IMF head warns of deflation risks
The head of the International Monetary Fund (IMF) has warned about
the risks to global economic recovery of deflation. Christine Lagarde
said that "optimism is in the air" about growth, but the recovery is
still "fragile".
"If inflation is the genie, then deflation is the ogre that must be
fought decisively," she said in a speech in Washington.
Earlier, the World Bank said that the global economy was at a
"turning point" but "remained vulnerable".
"We see rising risks of deflation, which could prove disastrous for
the recovery," Ms Lagarde said at the National Press. There has, for
example, been growing debate about whether deflation might take hold in
the eurozone, where inflation remains persistently below the European
Central Bank's target.
Deflation can reduce personal consumption as people wait for prices
to fall further, and discourage investment because it can raise the real
cost of borrowing.
Ms Lagarde also warned about the volatility that could accompany the
US Federal Reserve's gradual withdrawal of monetary stimulus.
"Overall, the direction is positive, but global growth is still too
low, too fragile, and too uneven," she said.
Also on Wednesday, the World Bank said in its annual report that
richer countries appeared to be "finally turning a corner" after the
financial crisis.
The World Bank's Andrew Burns forecasts stronger growth for 2014.
That is expected to support stronger growth in developing economies.

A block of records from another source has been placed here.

Compound; Functional; Remark; Valence offset (film less substrate) [eV]
cubic Sr3BiN (110) grown on orthorhombic FeSe2 (010); ML-r²SCAN+rVV10 with HSE06 band edges; -; 0.8
Fd-3m ZnAl2O4(111) on Fd-3m Ca2Ta2O7(100); ML-r²SCAN+rVV10 with HSE06 band edges; -; -1.5
cubic BaTe (100) grown on cubic BaSnO3 (110); ML-r²SCAN+rVV10 with HSE06 band edges; -; 2.5
orthorhombic Bi2SiO5 (100) grown on TiO2 (100) (P42/mnm); ML-r²SCAN+rVV10 with HSE06 band edges; -; -0.4
cubic Dy2O3 (110) grown on rhombohedral Ga2O3 (0001); ML-r²SCAN+rVV10 with HSE06 band edges; 4f levels left out; 0.4
tetragonal ZrSiO4 (110) grown on rhombohedral LiCoO2 (0001); ML-r²SCAN+rVV10 with HSE06 band edges; -; -4.0
rhombohedral Ba2NF (10-14) grown on cubic NbFeSb (110); ML-r²SCAN+rVV10 with HSE06 band edges; -; -0.9
cubic RbCl (100) grown on orthorhombic InI (010); ML-r²SCAN+rVV10 with HSE06 band edges; -; -2.9
orthorhombic GeSe (100) grown on cubic BAs (110); ML-r²SCAN+rVV10 with HSE06 band edges; -; -0.3
R-3m RbHoSe2(0001) on Pbam PbZrO3(100); ML-r²SCAN+rVV10 with HSE06 band edges; 4f levels left out; 1.2
Pnma CaTiO3(001) on P-4m2 AlGaAs2(001) [zincblende (100)]; ML-r²SCAN+rVV10 with HSE06 band edges; -; -3.4
trigonal MgBr2 (0001) grown on orthorhombic GeS (100); ML-r²SCAN+rVV10 with HSE06 band edges; -; -2.8
hexagonal CdSe (10-10) grown on cubic CaF2 (111); ML-r²SCAN+rVV10 with HSE06 band edges; -; 4.1
R-3m RbHoS2(0001) on P213 RuSi(100); ML-r²SCAN+rVV10 with HSE06 band edges; 4f levels left out; 0.1
tetragonal SrZnF4 (001) grown on orthorhombic BeSiN2 (010); ML-r²SCAN+rVV10 with HSE06 band edges; -; -3.1
I-42d CuAlS2(110) on Cmc21 Si2N2O(110); ML-r²SCAN+rVV10 with HSE06 band edges; -; 1.6
cubic GaAs (100) grown on cubic LaN (100); ML-r²SCAN+rVV10 with HSE06 band edges; -; 0.9
tetragonal NbBO4 (100) grown on cubic KMgF3 (100); ML-r²SCAN+rVV10 with HSE06 band edges; -; 1.8
tetragonal MgGeAs2 (101) grown on orthorhombic Ag2SO4 (001), fit 2; ML-r²SCAN+rVV10 with HSE06 band edges; -; 1.7
tetragonal CaMoO4 (001) grown on rhombohedral B6O (10-11); ML-r²SCAN+rVV10 with HSE06 band edges; -; -3.1
P-4m2 InGaP2(001) [zincblende (100)] on R-3m Ba3As2O8(01-12); ML-r²SCAN+rVV10 with HSE06 band edges; -; 3.8
monoclinic PbTi3O7 (100) grown on monoclinic Y2SiO5 (20-1); ML-r²SCAN+rVV10 with HSE06 band edges; -; 1.0
cubic LiBr (110) grown on rhombohedral Ba3As2O8 (01-12); ML-r²SCAN+rVV10 with HSE06 band edges; -; 1.1
tetragonal Ca4Bi2O (001) grown on cubic Ca3PN (110); ML-r²SCAN+rVV10 with HSE06 band edges; -; 0.1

But it warned growth prospects "remained vulnerable" to the impact of
the withdrawal of economic stimulus measures in the US.
The US Federal Reserve has already begun to wind down its monthly
bond-buying program, previously set at $85 billion (£52 billion) a
month.
There is concern this could push up global interest rates, which
could affect the flow of money in and out of developing countries and
lead to more volatile international financial markets.
The World Bank warned that some developing countries "could face
crisis risks" if the unwinding of stimulus measures was accompanied by
market volatility.
"Growth appears to be strengthening in high-income and developing
countries, but downside risks continue to threaten global economic
recovery," said World Bank Group President Jim Yong Kim.
The World Bank said that as the Federal Reserve cuts back its efforts
to stimulate the US economy it is likely to push up global interest
rates which could hit developing economies.
A World Bank economist acknowledged that Brazil, Turkey, India and
Indonesia are among the countries that could be vulnerable.
However, he said that the first concrete steps taken by the Federal
Reserve to cut back its program of buying financial assets last month
did not severely disturb the markets.
"The performance of advanced economies is gaining momentum, and this
should support stronger growth in developing countries in the months
ahead. Still, to accelerate poverty reduction, developing nations will
need to adopt structural reforms that promote job creation, strengthen
financial systems, and shore up social safety nets."
The bank forecasts that global GDP will grow by 3.2% this year, up
from 2.4% in 2013, with much of the pick-up coming from developed
economies.
Developing nations will grow by 5.3% this year, up from 4.8% in 2013.